First, we learned that SaaS is facing total collapse. Now we are told that the very notion of cloud computing is end-of-life. What's next, Google falls from grace? Oh wait, that already happened (and some predict it's all downhill from here for Google).

So is it the end of the story for all things cloud? Hardly. I beamed with contentment when I opened up the (London) Sunday Times business pages at the weekend and saw how this mainstream publication presented Web computing in its write-up of Google's tenth anniversary:

"... the nature of computing is undergoing another seismic shift, and browsers are becoming hot once more as the internet becomes the delivery channel for an increasing number of software programs and services that were once sold, like Windows, in a box.

"... Instead of storing information and loading programs on to our PCs, tech firms believe that in the future all information and programming will be stored on the internet — 'the cloud' — and can then be accessed when we want it, where we want it."

This is a vision I've personally promoted for a decade now, and it's deeply satisfying to finally see it presented so matter-of-fact in a mainstream national newspaper. Fellow ZDNet blogger Larry Dignan complains that "everyone (and their mother) is in the cloud," but that simply reflects how broadly based is this move towards a world that runs on automated, Internet-based services.

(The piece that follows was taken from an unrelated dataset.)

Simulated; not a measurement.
{"formula": "AgScNpSe4", "space_group": "Imma", "property": "magnetic ground state among collinear orders", "method": {"name": "r²SCAN+rVV10", "program": "dft", "known_error": "On compounds of Ce, Yb and the actinides in our tests, it told rightly whether a magnet has a net moment or is an antiferromagnet in 29 of 41, and gave moments to 30 of 43 that have no magnetic order."}, "notes": ["The moments are spins alone, and a site's is that within a sphere whose radius is about 0.4 of its atom's shortest bond.", "A label such as Se1 counts that element's sites, in the structure's order.", "The values with spin–orbit coupling rest on a further run, with no atom moved and the spins started along c. All the others leave it out. A small change in an actinide's spin doesn't show that the coupling matters little.", "A partly filled 5f shell has several states in r²SCAN, and a calculation can end in one that is up to 0.1 eV per atom above the lowest, with another gap and another ranking of the magnetic orders.", "The moments on neptunium are the spins alone, without the orbital moment, which opposes the spin and is usually as large or larger. The real moments on neptunium, and their order, may be quite different, or they may vanish.", "The fillings of the 5f orbitals in these states weren't compared, so some of the difference between them may not be a coupling of the spins.", "r²SCAN puts the filled 5f levels of neptunium too high and the empty ones too low, so the real gap may be much wider than r²SCAN's."], "caution": "Some of these results are doubtful; see the notes after them.", "structure": {"cell": {"a": 7.901, "b": 8.385, "c": 11.196}, "sites": [["Ag", "4e", 0, 0.25, 0.6461], ["Sc", "4c", 0.25, 0.25, 0.25], ["Np", "4a", 0, 0, 0], ["Se", "8h", 0, 0.0289, 0.2497], ["Se", "8i", 0.2412, 0.25, 0.0078]], "relaxed_in": "r²SCAN+rVV10", "starting_structure": "a calculated one from the Alexandria database"}, "values": {"magnetic_order": "antiferromagnetic", "kind_of_order_is_decided_in_this_method": true, "net_moment_μB_per_formula_unit": 0.0, "site_moments_μB": {"Np": [3.06, -3.06], "Se1": [0.04, -0.04], "Se2": [0.06, -0.06]}, "with_spin_orbit": {"sizes_of_spin_moments_μB": {"Np": 2.9}}, "without_it_on_the_same_k_points": {"sizes_of_spin_moments_μB": {"Np": 3.06}}, "list_of_orders": [{"order": "the ground state's order (spins opposed in none of the Np–Np pairs at 4.21 Å and half at 6.85 Å)", "energy_meV_per_magnetic_atom": -147}, {"order": "spins opposed in half of the Np–Np pairs at 4.21 Å and half at 6.85 Å", "energy_meV_per_magnetic_atom": -146}, {"order": "spins opposed in all of the Np–Np pairs at 4.21 Å and half at 6.85 Å", "energy_meV_per_magnetic_atom": -143}, {"order": "spins opposed in none of the Np–Np pairs at 4.21 Å and all at 6.85 Å", "energy_meV_per_magnetic_atom": -2.8}, {"order": "parallel spins", "energy_meV_per_magnetic_atom": 0}]}, "ground_state": {"method": "r²SCAN+rVV10", "program": "dft", "energy_above_hull_meV_per_atom": 32}, "notes_on_the_results": {"notes": ["By their coarse meshes of k-points, the list's energies can be several meV off.", "Spins are parallel out to 4.19 Å, and opposed in half of the Np–Np pairs at 6.85 Å and in all at 7.90 Å. The spins form alternating (101) layers, 6.5 Å apart.", "This is the lowest state found from seven collinear starts. The list's distances and energies, per Np, are from rougher runs with fewer k-points, on the structure relaxed from parallel spins. With the two compared states relaxed and with the full k-points, this state lies 149 meV per Np below parallel spins. The list leaves out further states, from +10.3 up."]}}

Now that it's mainstream, paradoxically you'll suddenly find there's a lot less hype and a lot more gripes. I've left it to others to pick apart the flaws in Lawson CEO Harry Debes' diatribe against SaaS. Personally, I was pleased to see Debes arguing his defensive stance so passionately. The on-demand model has been ignored and dismissed by the conventional software industry for too long. It's good to see them start to sit up and take notice at long last, even if it's only to display their utter lack of understanding of the model.

And what better sign could there be that cloud is on the rise than the news that the federal government is about to go after the most visible champion of this next technology generation? Personally, I think the threat of an anti-trust suit might do Google some good. A while back I reflected on Google's make-up:

"Google's wealth doesn't come from the fact that it's a search engine funded by advertising. It comes from the fact that it’s a pay-per-click contextual advertising engine, which also happens to run its own search engine."

Google would benefit from being forced to focus on each of search, ads and apps as separate lines of business rather than funding everything indiscriminately from those massive, undifferentiated ad revenue streams. I for one would welcome seeing Google Apps obliged to stand or fall on its ability to generate revenues. I think it would only accelerate the unstoppable momentum of cloud computing.